SELECT level as number, timestamp, baker as reward_addresses
FROM `public-data-finance.crypto_tezos.blocks`
WHERE timestamp > '2018-01-01'
ORDER BY timestamp

Zcash

SELECT block_number as number, block_timestamp as timestamp, coinbase_param as identifiers, `bigquery-public-data.crypto_zcash.transactions`.outputs
FROM `bigquery-public-data.crypto_zcash.transactions`
JOIN `bigquery-public-data.crypto_zcash.blocks` ON `bigquery-public-data.crypto_zcash.transactions`.block_number = `bigquery-public-data.crypto_zcash.blocks`.number
WHERE is_coinbase is TRUE
AND timestamp > '2018-01-01'
ORDER BY timestamp

Automating the data collection process

Instead of executing each of these queries separately on the BigQuery console and saving the results manually, it is also possible to automate the process using a script and collect all relevant data in one go.
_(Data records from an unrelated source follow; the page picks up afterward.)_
hybrid DFT (HSE06) run on scheelite-type potassium perrhenate finished: computed bandgap = 5.67 eV
hybrid DFT (HSE06) run on Al2Ge2O7 (C2/m) finished: computed bandgap = 5.74 eV
r²SCAN, averaged at 300 K run on Ba1 Cd2 P2 (P-3m1) finished: mean hole effective mass m_h* = 0.43 m_0
DFT (r2SCAN) run on LaBiSb2O8 (C2) finished: ρ = 7.54 g/cm³, energy relative to competing phases = 15 meV/atom, cohesive energy = 4.87 eV per atom
DFT (r2SCAN) run on K2 Se4 Sn1 Zn1 (I-42m) (remark: without LO-TO splitting) finished: highest optical phonon frequency at Γ = 253 1/cm
r²SCAN+rVV10 run on Cd6 Rb1 (P-31m) finished: atomic volume = 29.6 Å3/atom
hybrid DFT (HSE06) run on Ga1 In1 Sr1 Te4 (I222) finished: computed smallest direct gap = 1.54 eV, ρ = 5.35 g/cm³, energy relative to competing phases = 23 meV/atom
DFT (r2SCAN) run on Cs2 Sb2 Si1 (Ibam) finished: heat of formation = -0.46 eV per atom
DFT (r2SCAN) run on bismuth diselenide (C2/m) finished: total magnetic moment per atom = 0.00 μ_B/atom
DFT (r2SCAN) run on O12 W1 Y6 (R-3) finished: heat of formation = -3.63 eV per atom; vs lab value: formation enthalpy = -6694 kJ/mol
DFT (r2SCAN) run on NaPtH (P4/mmm) finished: ρ = 9.51 g/cm³, energy relative to competing phases = 234 meV/atom, cohesive energy = 3.22 eV per atom, density of states at the Fermi level = 0.21 per eV per atom
DFT (r2SCAN) run on SrAl2O4 (P21) finished: heat of formation = -3.32 eV per atom; vs lab value: formation enthalpy = -2325 kJ/mol, or -3.442 eV/atom (298 K, Barin's thermochemical tables)
rev-vdW-DF2 run on F2 O1 Zn2 (R3m) finished: ρ = 4.76 g/cm³, energy relative to competing phases = 144 meV/atom
r²SCAN+D4 run on bismuth chloride (Pnma) finished: ρ = 4.92 g/cm³, energy relative to competing phases = -259 meV/atom; vs lab value: BiCl3 (Pna21): density = 4.75 g/cm³ (printed as specific gravity)
r²SCAN+rVV10 run on In2 Sc1 Sn4 Y1 (I4/mmm) finished: ρ = 7.16 g/cm³, energy relative to competing phases = 59 meV/atom, cohesive energy = 3.87 eV per atom, density of states at the Fermi level = 0.45 per eV per atom
r²SCAN+rVV10 run on K3 S2 Se2 Ta1 (Fmm2) finished: ε_s = 7.0
hybrid DFT (HSE06) run on Rb3KAuCl3 (Amm2) finished: computed smallest direct gap = 2.78 eV
DFT (r2SCAN) run on Al2 Ca1 P2 (R-3m) finished: heat of formation = -0.89 eV per atom
DFT (r2SCAN) run on Ba1 Cl6 Zn2 (P2) finished: ε_∞ = 2.90
at 0 K, r²SCAN run on Lu1 Na1 O6 Ti2 (Pmn21) finished: largest clamped electro-optic coefficient = 37.23 pm/V, maximum clamped electro-optic figure of merit n³r/ε (ε along the field) = 9.87 pm/V, max. n³r^S = 450.0 pm/V
DFT (PBE) run on Li2PbO2 (P-3m1) finished: total magnetic moment per atom = 0.00 μ_B/atom
DFT (r2SCAN) run on Cs1 Nb3 O12 Se1 Te1 (P63) finished: ε_∞ = 4.14, frequency of the softest optical mode at the Brillouin-zone center = 39 1/cm, maximum zone-center phonon frequency with LO-TO splitting = 919 1/cm, mean infrared-active phonon frequency = 137 1/cm
r²SCAN+rVV10 run on Na2CoTe2F (P-3m1) finished: heat of formation = -1.22 eV per atom
r²SCAN, of the electrons alone, at long wavelengths run on O8 Si1 Zr3 (I-42m) finished: refraction index = 2.149, birefringence = 0.069
HSE06+D3 run on I1 In1 Te1 (Cmc21) finished: heat of formation = -0.48 eV per atom
DFT (r2SCAN) run on H4 Hf1 Ta1 (I41/amd) finished: heat of formation = -0.31 eV per atom
DFT (r2SCAN) run on SrZnGe (P63/mmc) finished: atomic volume = 24.4 Å3/atom
r²SCAN+rVV10 run on Hf2Cl7 (C2) finished: computed smallest direct gap = 1.24 eV
r²SCAN, of the electrons alone run on Au2 Cu1 K1 S2 (P2/c) finished: refraction index = 2.409, birefringence = 0.598
r²SCAN+rVV10 run on Ti5Te4 (I4/m) finished: max. atomic moment = 0.75 μB, saturation magnetization = 0.00 T, abs(P(E_F)) = 0.0 %, energy of the lowest non-ferromagnetic order relative to the ferromagnetic state = -11.6 meV per magnetic atom
r²SCAN+rVV10 run on Na3 Pa1 Te4 (I-43m) finished: heat of formation = -0.90 eV per atom
hybrid DFT (HSE06) run on AgPbOBr (P4/nmm) finished: computed bandgap = 1.19 eV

Executing this script will run queries from this file.

IMPORTANT: the script uses service account credentials for authentication, therefore before running it, you need to generate the relevant credentials from Google, as described here and save your key in the data_collection_scripts directory of the project under the name 'google-service-account-key.json'. There is a sample file that you can consult, which shows what your credentials are supposed to look like (but note that this is for informational purposes only, this file is not used in the code).

Once you have set up the credentials, you can just run the following command from the root directory to retrieve data for all supported blockchains:

python -m data_collection_scripts.collect_block_data

There are also two command line arguments that can be used to customize the data collection process:

  • ledgers accepts any number of the supported ledgers (case-insensitive). For example, adding --ledgers bitcoin results in collecting data only for Bitcoin, while --ledgers Bitcoin Ethereum Cardano would collect data for Bitcoin, Ethereum and Cardano. If the ledgers argument is omitted, then the default value is used, which is taken from the configuration file and typically corresponds to all supported blockchains.
  • --force-query forces the collection of all raw data files, even if the corresponding files already exist. By default, this flag is set to False and the script only fetches block data for some blockchain if the corresponding file does not already exist.